Multi-level alarms are going off: Were top-security systems hacked from the outside, or vulnerable to an agency mole? Even if we don’t use those spy techniques against our citizens, how about spies from other countries?
Tips abound for protecting yourself, from upgrading all devices to newer, more secure software systems to simply pulling the plug when devices are idle. But let’s face it, few people will even begin, much less maintain, such initiatives.
Meanwhile, here’s content of a real auto-email I received this week from one credit card company:
“We noticed (cable company) charged you $5 more than last month, so we want to make sure you know about it. If that’s right … there’s nothing you need to do. Think it’s a mistake? Sign in to look at the charge in more detail.” The note even included contact information for the cable company.
Turns out, I knew about the price increase, which was a new policy to charge extra for local channels. I might have worried about people spying on my personal expenditures, but I considered it a potentially helpful, auto-message to alert me to unusual spending that might represent a billing error or even a hacked credit card account.

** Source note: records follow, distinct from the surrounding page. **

Simulation summary

NaCl-type GdP by OFR2 => magnetic moment 3.49 μB per atom
SrLaNiO4 (space group I4mm), (100) surface, 5.7 Å film by r2SCAN => magnetic moment 0.18 μB per atom
tetragonal Gd2O2Te(1 0 1) slab (space group I4/mmm, tetragonal), film thickness 11.2 Å by PBEsol+SOC => magnetic moment 2.78 μB per atom
Fe2PtAu, (110) film, about 8 Å thick, with Ag for the outermost Au by LDA => magnetic moment 1.53 μB per atom
CsVS3, (100)-oriented film, roughly 10 angstroms thick, using the ordered phase's crystallographic axes by MS1 => magnetic moment 0.20 μB per atom
SrAgCrTe3 (space group P21/m) by optB88-vdW => magnetic moment 0.50 μB per atom
tetragonal Ir5CoAl4 (space group P4/mmm, tetragonal) by PBEsol => magnetic moment 0.28 μB per atom
Co2Pt2Ni7 (space group C2/m), (100) surface, 11.4 Å film by HSE06 => magnetic moment 1.03 μB per atom
MoVPt2Se8 (space group P2), sheet, 1 layer by r2SCAN+rVV10 (remark: doubtful) => magnetic moment 0.08 μB per atom
Cr2Rh5, (001)-oriented film, ~10 Å slab cut parallel to {11-23} of the hexagonal parent structure, with Au occupying the outermost Rh sites by N12 (remark: doubtful) => magnetic moment 0.14 μB per atom
monoclinic Na2US3 (space group C2/m, monoclinic) by HSE06 => magnetic moment 0.33 μB per atom
trigonal Pt7Ni2(11-20) slab (space group P-31m, trigonal), film thickness 4.7 Å by HSE06 => magnetic moment 0.45 μB per atom
tetragonal CaMnIrGe2 (space group I-4m2, tetragonal) by HISS => magnetic moment 0.70 μB per atom
hexagonal Mn3N(11-20) slab (space group P-6m2, hexagonal), film thickness 7.7 Å by r2SCAN (remark: doubtful) => magnetic moment 0.57 μB per atom
tetragonal CoPt2Pd(1 1 0) slab (space group P4/mmm, tetragonal), film thickness 5.7 Å by PBEsol => magnetic moment 0.74 μB per atom
MnFe2Ni3 (space group Amm2), (110) surface, 6.1 Å film by BLYP => magnetic moment 1.76 μB per atom
monoclinic VPt2SSe5 (space group Cm, monoclinic), two-dimensional (2D) nanosheet, 2 ML by r2SCAN => magnetic moment 0.11 μB per atom
tetragonal OsO2Cl2 (space group I4/mmm, tetragonal), two-dimensional (2D) nanosheet, layer number N = 1 by HSE06+D3(BJ) (remark: doubtful) => magnetic moment 0.23 μB per atom
orthorhombic HfCo6Ga5(0 1 0) slab (space group Cmmm, orthorhombic), film thickness 6.1 Å by r2SCAN (remark: doubtful) => magnetic moment 0.42 μB per atom
RuCo2GeSi2 (space group P4mm), (110) surface, 8.1 Å film by PBEsol => magnetic moment 0.02 μB per atom
monoclinic Ni2PtF8(0 0 1) slab (space group C2/m, monoclinic), film thickness 4.2 Å by PBEsol+SOC (remark: not the ground state) => magnetic moment 0.36 μB per atom
orthorhombic Mn3Pt2Ni5(1 1 0) slab (space group Pmmm, orthorhombic), film thickness 6.3 Å by HSE06 => magnetic moment 1.79 μB per atom
tetragonal Fe7Co(1 0 0) slab (space group I4/mmm, tetragonal), film thickness 5.9 Å by PBEsol => magnetic moment 2.46 μB per atom
monoclinic Ga2V2O7(0 1 0) slab (space group C2/m, monoclinic), film thickness 12.8 Å by MGGAC => magnetic moment 0.18 μB per atom
cubic Co4InO8 (space group F-43m, cubic) by HSE06 => magnetic moment 0.08 μB per atom
SrCoNi2 (space group R-3m), (11-20) surface, 4.0 Å film by mBEEF => magnetic moment 0.84 μB per atom
TaCuZn2, (110)-oriented film, roughly 8 Å in thickness, outermost Cu sites occupied by Co by r2SCAN => magnetic moment 0.18 μB per atom
MnGaSn (space group I4/mmm) by HSE06 => magnetic moment 1.15 μB per atom
rhombohedral Pt2PdNi4(11-20) slab (space group R3m, rhombohedral), film thickness 5.3 Å by PBEsol => magnetic moment 0.58 μB per atom
Ru2Co3, (100)-oriented film, approx. thickness: 11 Å, orientation: {211} (parent cubic basis), substitution: Ag for outermost Ru by PBEsol (remark: doubtful) => magnetic moment 0.40 μB per atom
tetragonal V5RuFe4(1 1 0) slab (space group P4/mmm, tetragonal), film thickness 8.1 Å by PBEsol => magnetic moment 0.06 μB per atom
orthorhombic BaSr2RhO5(1 0 0) slab (space group Immm, orthorhombic), film thickness 3.8 Å by HSEsol => magnetic moment 0.11 μB per atom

It made me wonder what other auto-tips from financial accounts might be helpful. For example, how about receiving this message from the credit card company some year on February 10:
“We noticed that you purchased flowers at 5 p.m. on Feb. 14 last year. This is just a reminder that prior planning prevents poor performance on Valentine’s Day.”
Big Brother, it appears, may be watching. Let’s hope he’s a benign adviser, not a sinister spy.